TEGUCIGALPA, Oct 1 1995 (IPS) - The Catholic and Evangelical churches in Honduras appear ready to support the military’s plea that an amnesty be granted to those responsible for “disappearances” of political opponents, human rights groups charged last week.

Archbishop Oscar Andres Rodriguez of the Honduran Catholic Church, together with several evangelicals, proposed this week to take the case of people kidnapped and believed killed to “Convergence,” a forum of lawyers and representantives of civil society, created three weeks ago.

The forum, of which Rodriguez is a member, tries solve the country’s main economic, political and social problems.

The proposal of Catholics and Evangelicals coincides with the one made last week by Luis Alonso Discua, commander in chief of the Army, who asked for reconciliation and forgiveness regarding the “disappeared”. In essence, he was seeking some form of amnesty for those believed to have committed kidnapping crimes.

Evangelical pastor Evelio Reyes expressed a similar sentiment, observing that “only forgiveness can make the driest of lands bloom. Very often justice without forgiveness brings revenge.”

Reyes said: “We mus not fight evil with evil, but defeat it with good, because to love and to forgive our enemies is fundamental to evangelism.”

Archbishop Rodriguez added that “reconciliation between enemies must come first in order to achieve inner peace within ourselves, with our families, with God and nature.”
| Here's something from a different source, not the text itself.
Simulation summary

r²SCAN with HSE06 band edges gives interstitial H in MgSO4 in Pnma a (1+/1-) transition level above the valence band of 4.90 eV and a (1+/1-) transition level below the conduction band of 2.94 eV. r²SCAN with HSE06 band edges predicts that a Nᵢ center in LiBeN in P2₁/c (under the most favorable growth conditions for the defect) has a formation energy (charge -3, Fermi level at VBM) of 12.94 eV. r²SCAN+U gives the (10-1) surface of Ba2MnO3 in C2/c (ending in BaMn over BaO2) a surface formation energy of 0.63 J/m². r2SCAN predicts that the EuBi₂O₄Br (102) surface in P4/mmm (O termination above O and Bi) has a surface formation energy of 0.57 J/m². r²SCAN+rVV10 with HSE06 band edges gives a Hᵢ center in MgCdGe₂As₄ in I4̄ (under the most favorable growth conditions for the defect) a formation energy (charge +1, Fermi level at VBM) of 0.92 eV and a formation energy (charge -1, Fermi level at VBM) of 2.69 eV. r2SCAN predicts that the (101) surface of Nb2RuB2 in P4/mnc (ending in B over Nb) has an outward relaxation of surface B atoms relative to the slab center of -0.15 Å. r²SCAN+U gives the MnZr(BO₃)₂ (101̄4) surface in R3̄ (O termination above O and MnZrB₂O₂) a filled surface-state position with respect to the VB maximum of 0.56 eV and a mean of the two principal surface stresses (tension positive) of 1.2 N/m. r²SCAN with HSE06 band edges gives C on O's site in Mg2Pt3O8 in C2/m (site 4i at 0.1 0 0.36, in equilibrium with the phases into which the crystal would decompose) (remark: further charges may be stable) a defect formation energy at mid-gap of 7.46 eV. r2SCAN predicts that the Rh₆Zn₅Si (011) surface in Immm (Zn termination above Rh, Zn and Rh and, on the other side, Rh termination above Zn) has a mean specific surface energy of 2.14 J/m² and an azimuthally averaged mean surface stress (tensile > 0) of 1.5 N/m. r²SCAN+rVV10 with HSE06 band edges gives S vacancy in SrSbS2F in P-1 (site 2i at 0.22 0.96 0.19) (remark: further charges may be stable) a no. of unpaired electrons for defect charge +2 of 0.00, a no. of unpaired electrons for defect charge +1 of 1 and a no. of unpaired electrons for defect charge 0 of 0.00. r²SCAN+rVV10 with HSE06 band edges gives a Cr_{Al} center in Ag₂Al₂Te₃S in C2 a no. of unpaired electrons for defect charge +1 of 2, a no. of unpaired electrons for defect charge 0 of 3, a no. of unpaired electrons for defect charge -1 of 4 and a no. of unpaired electrons for defect charge -2 of 5. r²SCAN+rVV10 with HSE06 band edges predicts that a Si_{As} center in BaGa₂As₂ in P2₁/c (crystallographic site 4e at (0.24, 0.68, 0.05), synthesis conditions most favoring the defect) (remark: further charges may be stable) has a defect formation energy at mid-gap of 0.54 eV. r²SCAN+U gives a statistically disordered mixed crystal of LaV₀.₇₅Ti₀.₂₅O₃ in Pnma a mean magnitude of ms(Ti) inside atomic spheres of 0.07 Bohr magnetons and a mean magnitude of ms(V) inside atomic spheres of 1.66 Bohr magnetons. HSE06 predicts that interstitial potassium diffusion in silicon carbide (4H, singly positive) (remark: r2SCAN's barrier changed by -0.42 eV from the smaller supercell to the larger, so it may not be converged in the cell's size; At the highest saddle the closed shell isn't the lowest electronic state; r2SCAN's value in the smaller cell, where this and the later corrections are taken, differs from the larger cell's by 0.43 eV; this method missed its lab check) has a migration energy within the (0 0 1) plane of 2.14 eV. DD-RSH-CAM predicts that O vacancy in SnO in Pmn21 (remark: further charges may be stable) has a (2+/1+) double donor level above the valence band of 0.75 eV, a (2+/1+) double donor level below the conduction band of 1.66 eV, a (1+/0) donor level above the valence band of 0.99 eV and a donor ionization energy (1+/0) of 1.42 eV. r²SCAN+rVV10 predicts that the NaAu(CN₃S₂)₂·3H₂O (010) surface in P1̄ (H termination above H and O, from the bulk band edges) has an E_vac − E_VBM of 5.50 eV.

The church’s position in support of the Army – which refuses to indict those officers involved in the disappearances and other human rights violations – has caused an uproar among human rights groups.

The outrage was heightened by the recent announcement that corpses of presumed missing people would be exhumed, and some 10 army officers tried in connection with their disappearance.

Bertha Oliva, of the Committee of Relatives of the Detained- Disappeared in Honduras (Cofadeh), said that she was “surprised” by the position of the religious groups since missing people cannot be forgotten “just because of someone’s whim.”

“I am indeed amazed by their suggestion but let me point out that if one forgives in the way they propose, how do we know who we are forgiving?”

“People must know who they are forgive and why. I say this because many atrocities were committed against humanity in the name of God, and we will continue to witness torture and slaughter unless exemplary punishment is applied,” she said.

Ramon Custodio, president of the Committee for the Defense of Human Rights in Honduras (Codeh), told IPS that there was a palpable effort underway to divide the population on the question of the disappeared which would play right into the hands of the military who want the issue to be forgotten.

“The military fears going to trial,” he said, “and they want to take the case of the missing people to the government-created National Convergence Project, to obtain society’s pardon.”

Reliable sources estimate that if the Convergence finally accepted the concept of forgiveness for the disappearances as requested by the army, it could open the way for negotiations on the subject of an indemnity for the relatives of the victims in exchange of a suspension of the trials.

But human rights groups would probably not go along with any such deal since they already have pending requests for indemnifications for families of the disappeared before the Organization of American States (OEA).

In any case, according to Honduran President Carlos Roberto Reina, the Convergence will not be defining anything regarding the disappeared since “there is a judicial process which must be followed.”

Reina sustained that even if the mechanism created by his administration encourages tolerance, there are rules that “cannot be violated, and those are mainly legal.”

But the military still resists going to trial. It has adopted a strategy of “forget and forgive”. This is supported by the country’s two most influential religious bodies.

During the 1980s, political violence resulted in the forced disappearance of 184 people.

An official report makes clear that these violations were committed by the army, with the complicity of Argentine advisors and the U.S. Central Intelligence Agency (CIA).

The representant of the governmental Commission for Human Rights, said Sep. 23 he had obtained from U.S. files new documents that explain the role of the Honduran military in the extrajudicial executions.